The book gained a great deal of publicity when it was first released here for its sensational assertion that two of the family may have escaped execution on that terrible night in 1918. And this work of popular history merits the attention. This book is likely to become the definitive work on the last years of Tsar Nicholas II and his family.
Rarely is a work of history so beautifully written, so thoroughly researched, and so permeated with emotion and insight. A great debt is owed to the translator for her lyrical and poetic voice while retaining a sense of historical authority.
Radzinsky's attitudes and feelings are juxtaposed with those of the two main characters of the story-- Tsar Nicholas and his queen, Alexandra. The inclusion of the author's feelings is unorthodox in a historical work however, in this case, it's a success and it offers a perspective that is both personal and realistic.
The tone of the book is conversational rather than scholarly. It is not difficult to imagine Radzinsky weeping as he sits at the table covered with diaries, though he does not say he did. Certainly, the depth and honesty of his feelings are so evident that we find it difficult to hold back tears ourselves as the tragedy of the Romanov family unfolds.
Radzinsky has a deep respect for the dead Tsar and his wife, but he clearly loves those children. They are the classic innocence, doomed by the destruction of their grand and insulated world.
In the early 90s, exhumation of what is assumed to be the family's grave revealed only nine skeletons. Although the accepted number of victims has always been put at eleven.

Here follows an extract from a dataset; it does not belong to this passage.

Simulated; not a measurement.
{"formula": "CsAgSnBr4", "space_group": "P2_1/m", "property": "Mössbauer parameters", "of": {"nucleus": "119Sn"}, "method": {"name": "r²SCAN+rVV10", "program": "dft", "known_error": "In our tests its isomer shifts missed 27 measured ones by 0.12 mm/s on average, and its splittings were typically a quarter off, and too large for tin(II)."}, "notes": ["The parameters are for atoms at rest. Velocities are for the γ ray of 23.87 keV. The splitting has the sign of eQVzz, for the excited level's tabulated quadrupole moment Q of −132 mb (Stone, IAEA, INDC(NDS)-0833, 2021).", "The isomer shift is against CaSnO₃ or SnO₂, from the density at the nucleus by a straight line that is fitted to the measured shifts of 27 sites. How well it ranks similar crystals hasn't been tested.", "Spin–orbit coupling is left out, which can move the gradients at and beside Sn. In our tests it moved some heavy elements' by next to nothing, and Bi's in Bi₂Se₃ by over half.", "The remaining notes are on the crystal's structure and ground state.", "r²SCAN+rVV10 puts Cu's and Ag's filled d levels too high, so such a compound's gap is typically 1 to 2 eV too narrow, and can close."], "structure": {"cell": {"a": 6.209, "b": 7.537, "c": 10.22, "beta": 98.43}, "sites": [["Cs", "2e", 0.2285, 0.25, 0.4237], ["Ag", "2e", 0.0216, 0.25, 0.8131], ["Sn", "2e", 0.6633, 0.25, 0.0404], ["Br", "2e", 0.122, 0.25, 0.0713], ["Br", "2e", 0.7688, 0.25, 0.5945], ["Br", "4f", 0.3428, 0.5064, 0.769]], "relaxed_in": "r²SCAN+rVV10", "starting_structure": "a calculated one from the Alexandria database"}, "values": {"sites": {"Sn": {"isomer_shift_mm_per_s": 3.66, "quadrupole_splitting_mm_per_s": 1.2, "Vzz_1e21_V_per_m2": -13.8, "asymmetry": 0.53, "Vzz_axis": "at 45° to its shortest bond (to Br)"}}}, "ground_state": {"method": "r²SCAN+rVV10", "program": "dft", "energy_above_hull_meV_per_atom": 59, "magnetic_order": "none"}, "notes_on_the_results": {"notes": ["By Löwdin's projections, Sn's valence shell holds 1.89 s and 1.57 p electrons, of which the p orbital along the axis of Vzz holds 0.63 electrons, and the two across it 0.47 each on average. These counts move charge from anions to cations, so they compare only between sites with like neighbours, and to about 0.03 electron. In our tests an imbalance of under 0.2 electron followed the gradient poorly. In a few test crystals an s electron was worth about +3.6 mm/s of shift, and a p electron −0.4."]}, "run_times": {"this_property": ["r²SCAN+rVV10 single point with electric field gradients (14 atoms, 90 k-points): 15 s on 16 vCPUs (Intel Xeon).", "r²SCAN+rVV10 single point (14 atoms, 90 k-points): 26 s on 16 vCPUs (Intel Xeon).", "Together these used 11 vCPU-minutes."]}}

Even more recently, two bodies were found nearby to the execution site and burial site that some experts believe to be the missing bodies.
The book and the forensic examination raise again the persistant belief that not only the Princess Anastasia, but also the Tsar Evitch Alexi, heir to the Russian throne may have survived the execution. However, these most recent exhumations near the main burial pit appear to show that neither Alexi nor Anastasia survived.
One of the participants in the execution later wrote that Alexi and his four sisters remained alive after the shooting had stopped.
"This had amazed the Commandant", he wrote, "since we had aimed straight for the heart. It was also surprising that the bullets from the revolvers bounced off for some reason and ricocheted, jumping around the room like hail."
That night, the children were wearing clothing into which the family diamonds had been sewn. Seeing that the bullets had not done its jobs, the killers decided to finish off the children with bayonets. A strong, although essentially circumstantial case, is presented that Alexi and Anastasia may, in fact, have survived.
This conclusion appears to have been recently overturned by the finding of the two bodies near the main burial site.
"The Last Tsar" was written as the Soviet Union, the author's homeland itself, was collapsing. The two Russian Revolutions, those of 1917 and 1989, are often intertwined in the book. In the lonely archives and libraries of a dying country, Radzinsky fell into a no-man's land of historical whirlwinds where huge and incomprehensible became understandable. He offers insights into the character of Russian history where, ". . . great and terrible events. . . are usually due to someone's stupidity or laziness," and to the apparently cyclical nature of history.
"Oh, our bitter, bitter revolution," he writes.
This is a book about processes. The tragedy of a family, the drama of a world turned upside down and the mechanics of research and writing are among the subjects.
Radzinsky's superb use of diaries and letters, his simple straightforward arguments and his penetrating thought-provoking style combined to make a very entertaining and convincing book.